• EXERCISE INSTRUCTIONS:
The line holding "At the DFT-LDA" and every line after it through the end of the entries below: retype these exactly and nothing more.

Stored data entries:
===
First-principles data

Compound  Symmetry  Method  Incompressibility [GPa]
C3 Si5  P-43m  DFT (LDA)  172
Al4 As2 P1 Sb1  Pm  DFT-PBEsol  70
C3 Si8 Sn1  Cm  DFT-PBEsol  127
Br2 Cl3 K5  C2/m  DFT-PBE  15
Mg2SnSiN4  Pc  DFT-PBEsol  148
NiPtAl14  Cmmm  EAM (force field)  76
Ba2 Bi1 Sb1 Sr2  Imm2  SevenNet-0 (machine-learned potential)  22
Ag3 Al1  Pm-3m  MACE-MPA-0 (machine-learned potential)  82
Ge1 Si3 Sn2  Imm2  DFT-PBEsol  67
As2 O1 Ti2  Cmcm  MACE-MPA-0 (machine-learned potential)  37
Cl4 Cs3 K1  Pm-3m  PET-MAD-S 1.6 (machine-learned potential)  15
B4 Co1 Fe3  Pm  PET-OMat-S (machine-learned potential)  263
As3 Ga4 Sb1  P-43m  DFT-PBEsol  63
Al1 As1 Ga1 P1  I2_12_12_1  DFT-PBE  72
Ga1 In1 N3 Sc1  P3m1  DFT-PBEsol  204
Ce7 La1  Fm-3m  PET-OMat-S (machine-learned potential)  34
Al1 Ga1 S3  R3c  DFT-PBEsol  101
AlInGa4P4As2  Cm  DFT-PBEsol  76
Mo1 S6 Se2 W3  Cm  MACE-MPA-0+D3(BJ) (machine-learned potential)  66
C4 Ge1 Si3 Sn2  P3m1  SevenNet-0 (machine-learned potential)  103
Ge2 Se1 Sn1 Te2  Cm  PET-OMat-S (machine-learned potential)  29
ScGaAl2O6  R3  DFT (LDA)  230
W3Si4Ge2  Fmm2  SevenNet-l3i5 (machine-learned potential)  221
Al4 Cu1 Rh1  I422  PET-MAD-S 1.6 (machine-learned potential)  112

Simulation summary

formula, symmetry, case, method, result
orthorhombic Co3Pt2PdNi2, Pmmm, "under uniaxial strain of +2.4% in the [001] direction, other dimensions fixed", rSCAN, net spin moment 1.11 μB per atom
orthorhombic Pt2Al, Pmma, -, hybrid DFT (HSE06), "near-Fermi-level density of states (DOS, window half-width ≈ 0.4 eV) 0.169 states/eV per atom"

At the r²SCAN+D3(BJ) level, a 2D sheet of δ-GaSe (P6₃mc, hexagonal) (3 layers) shows a calculated band gap Eg of 1.75 eV. Measurements on GaSe (P63mc) find a band gap of 3.5 eV (film, 1 layer, 77 K, scanning tunnelling spectroscopy).

According to DFT (PBE), a neutral oxygen interstitial in ordered Sb₂Se₁.₅Te₁.₅ (P1, triclinic) (30-atom cell) has a largest displacement of a host atom of 0.637 Å.

At the WC level, ScAlSi2O7 (C2) shows a me* of 1.92 m_0.

At the DFT (PBEsol) level, K2Ag4Cl4IBr (Pm) shows a me* of 0.43 m_0.

According to DFT (PBEsol), a neutral fluorine interstitial in alpha-CaH₂ (24-atom cell, Ca-rich) (remark: doubtful) has an E_form of -3.14 eV.

At the DFT (PBEsol) level, a neutral Ti vacancy in rutile TiO2 (P42/mnm) (24-atom cell) (remark: doubtful: the moment doesn't fit the electron count, so bands are partly filled on this k-mesh) shows a total spin magnetic moment of the cell of 2.2 Bohr magnetons and a maximum local spin moment of 0.294 Bohr magnetons.

According to PET-OMAD-S (machine-learned potential), Ta3Ge5Si (C2) has a volume of 15.6 Å³ per atom.

At the MACE-MPA-0 (machine-learned potential) level, SrBaZr2O6 (P4/mmm) shows a volume of 15.1 Å³ per atom.

At the DFT-LDA level, the (010) facet of SnGeSi₄ (Imm2, orthorhombic) (8.0 Å film, hydrogen-capped) shows a conduction band minimum below the vacuum level of 3.54 eV.

According to WC, TaP2 (I4/mmm) has a density of states within about 0.4 eV of the Fermi energy of 0.374 states/eV per atom.

According to rSCAN, Si₂CGe (R3m, rhombohedral) has a density of states within about 0.4 eV of the Fermi energy of 0.079 states/eV per atom.

According to PBE+D3(BJ), a 2D sheet of MoSeTe (P6₃mc, hexagonal) (1 layer) (remark: doubtful) has a conduction band minimum below the vacuum level of 4.11 eV.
===
• THE COMPLETED TASK:
At the DFT-LDA level, the (010) facet of SnGeSi₄ (Imm2, orthorhombic) (8.0 Å film, hydrogen-capped) shows a conduction band minimum below the vacuum level of 3.54 eV.

According to WC, TaP2 (I4/mmm) has a density of states within about 0.4 eV of the Fermi energy of 0.374 states/eV per atom.

According to rSCAN, Si₂CGe (R3m, rhombohedral) has a density of states within about 0.4 eV of the Fermi energy of 0.079 states/eV per atom.

According to PBE+D3(BJ), a 2D sheet of MoSeTe (P6₃mc, hexagonal) (1 layer) (remark: doubtful) has a conduction band minimum below the vacuum level of 4.11 eV.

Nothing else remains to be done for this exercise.